§ **THE TASK**: According to the text on caring for someone from a distance, who should be contacted to arrange for a relative or friend to have their needs assessed?

§ **EXTRACTED TEXT**:

Changes in society mean that many family members now live miles apart, in different towns and cities, sometimes even different countries. Caring for someone – or sharing the care of someone – who lives a long way from you brings its own set of challenges, worries and frustrations.

If you are involved in caring for someone from a distance, you will not be able to drop everything and travel miles every time there is a minor crisis.  

Arranging support from social services

Contact your local council and arrange for your relative/friend to have their needs assessed. If you can be there when the assessment takes place, mention that you are caring from a distance and cannot provide regular care for the person. This will be taken into account when the person’s support plan is determined.

The right kind of housing

Living in the right place is crucially important. Someone who is struggling to live alone in a two-storey house with an upstairs bathroom might get along fine in supported accommodation. If not, it might be time to consider residential care, perhaps closer to your own home.

If the person wants to remain living at home, you might consider some housing adaptations.


There are many ways in which technology can help with the challenges of distance caring.

Telecare and community alarms will give you peace of mind when you cannot be there, and daily living aids will help the other person to live independently.

Carers UK has lots of advice about equipment and technology.

If you are part of a wider group of family or friends who are helping to care for someone, then social media can help you keep up-to-date and share messages.

The Jointly app offers a simple, practical way for families to share information and co-ordinate the caring role among those who are helping to look after a loved one.

Sharing the caring role

Ask if anyone else is willing to share the caring role, even if it’s just a neighbour popping in once or twice a week to help with some domestic tasks. Depending on their individual circumstances and how many hours they care, they might even be eligible for Carer’s Allowance.


When you are caring from a distance, it’s essential to consider what might happen in the event of an emergency.  Travelling can be very tiring and if you are unwell, you might be unable to cope with the journey.

§ **DATA EXTRACT**:
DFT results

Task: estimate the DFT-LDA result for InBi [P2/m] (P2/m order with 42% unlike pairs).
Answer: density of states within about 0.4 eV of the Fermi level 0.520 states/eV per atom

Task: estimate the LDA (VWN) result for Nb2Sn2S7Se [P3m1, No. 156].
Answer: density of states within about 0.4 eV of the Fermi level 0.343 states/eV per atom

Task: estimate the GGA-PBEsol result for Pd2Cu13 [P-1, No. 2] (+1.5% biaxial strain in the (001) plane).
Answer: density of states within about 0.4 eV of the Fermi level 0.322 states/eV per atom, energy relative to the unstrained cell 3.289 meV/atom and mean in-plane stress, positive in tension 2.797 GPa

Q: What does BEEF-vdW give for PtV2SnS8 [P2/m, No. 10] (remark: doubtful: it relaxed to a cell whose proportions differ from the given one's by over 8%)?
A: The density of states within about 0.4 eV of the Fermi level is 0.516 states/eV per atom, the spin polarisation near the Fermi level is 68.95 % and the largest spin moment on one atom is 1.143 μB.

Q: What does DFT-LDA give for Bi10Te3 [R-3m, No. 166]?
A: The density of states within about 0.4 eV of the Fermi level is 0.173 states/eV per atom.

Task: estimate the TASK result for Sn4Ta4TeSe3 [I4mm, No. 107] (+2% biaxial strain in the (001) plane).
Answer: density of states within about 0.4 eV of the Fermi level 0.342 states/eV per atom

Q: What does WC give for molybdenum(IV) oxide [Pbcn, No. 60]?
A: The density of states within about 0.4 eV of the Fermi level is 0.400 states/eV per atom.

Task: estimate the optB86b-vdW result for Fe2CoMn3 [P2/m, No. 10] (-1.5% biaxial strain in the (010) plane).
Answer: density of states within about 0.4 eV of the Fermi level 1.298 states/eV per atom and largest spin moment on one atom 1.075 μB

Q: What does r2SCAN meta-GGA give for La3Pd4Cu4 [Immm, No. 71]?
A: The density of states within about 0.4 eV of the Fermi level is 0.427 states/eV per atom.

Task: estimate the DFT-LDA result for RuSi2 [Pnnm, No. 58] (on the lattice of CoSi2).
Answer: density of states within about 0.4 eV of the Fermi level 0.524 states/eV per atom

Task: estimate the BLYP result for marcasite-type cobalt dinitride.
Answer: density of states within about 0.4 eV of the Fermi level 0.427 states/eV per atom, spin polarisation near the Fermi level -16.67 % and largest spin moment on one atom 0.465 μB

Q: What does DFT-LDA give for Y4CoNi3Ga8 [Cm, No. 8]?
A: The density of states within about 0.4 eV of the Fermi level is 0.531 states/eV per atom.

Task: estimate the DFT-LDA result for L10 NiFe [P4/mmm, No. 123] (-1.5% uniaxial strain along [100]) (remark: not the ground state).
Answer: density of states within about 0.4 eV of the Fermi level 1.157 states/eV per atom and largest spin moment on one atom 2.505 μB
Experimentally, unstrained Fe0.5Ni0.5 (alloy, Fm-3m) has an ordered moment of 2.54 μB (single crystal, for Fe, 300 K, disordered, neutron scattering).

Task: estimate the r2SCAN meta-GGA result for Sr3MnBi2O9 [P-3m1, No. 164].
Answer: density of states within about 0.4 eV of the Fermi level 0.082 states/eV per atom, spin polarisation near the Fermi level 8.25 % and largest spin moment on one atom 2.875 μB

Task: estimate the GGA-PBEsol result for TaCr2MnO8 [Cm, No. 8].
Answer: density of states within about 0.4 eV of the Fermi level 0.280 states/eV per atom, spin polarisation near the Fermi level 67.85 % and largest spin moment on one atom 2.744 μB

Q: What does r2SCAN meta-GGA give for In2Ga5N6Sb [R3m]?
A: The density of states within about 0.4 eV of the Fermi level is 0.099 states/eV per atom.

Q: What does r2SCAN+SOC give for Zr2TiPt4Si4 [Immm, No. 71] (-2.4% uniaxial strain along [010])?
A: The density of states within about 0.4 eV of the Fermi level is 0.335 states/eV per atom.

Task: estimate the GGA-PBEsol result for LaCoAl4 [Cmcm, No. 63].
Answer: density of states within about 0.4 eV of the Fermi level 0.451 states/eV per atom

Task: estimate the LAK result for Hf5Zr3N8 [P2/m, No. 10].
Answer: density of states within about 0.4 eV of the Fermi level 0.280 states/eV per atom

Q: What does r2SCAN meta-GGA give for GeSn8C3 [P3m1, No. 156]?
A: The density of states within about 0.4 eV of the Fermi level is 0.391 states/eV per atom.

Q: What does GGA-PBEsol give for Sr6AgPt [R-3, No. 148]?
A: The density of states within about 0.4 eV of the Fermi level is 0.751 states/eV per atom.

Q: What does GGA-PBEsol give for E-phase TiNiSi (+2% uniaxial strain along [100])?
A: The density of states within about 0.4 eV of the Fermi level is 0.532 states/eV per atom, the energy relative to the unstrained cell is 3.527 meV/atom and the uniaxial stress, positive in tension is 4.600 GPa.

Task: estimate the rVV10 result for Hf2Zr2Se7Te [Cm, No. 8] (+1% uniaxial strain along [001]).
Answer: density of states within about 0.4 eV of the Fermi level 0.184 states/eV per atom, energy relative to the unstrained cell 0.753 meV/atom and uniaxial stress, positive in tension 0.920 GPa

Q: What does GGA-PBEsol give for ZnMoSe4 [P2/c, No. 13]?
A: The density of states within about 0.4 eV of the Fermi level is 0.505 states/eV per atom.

§ **EXERCISE ANSWER**: The local council.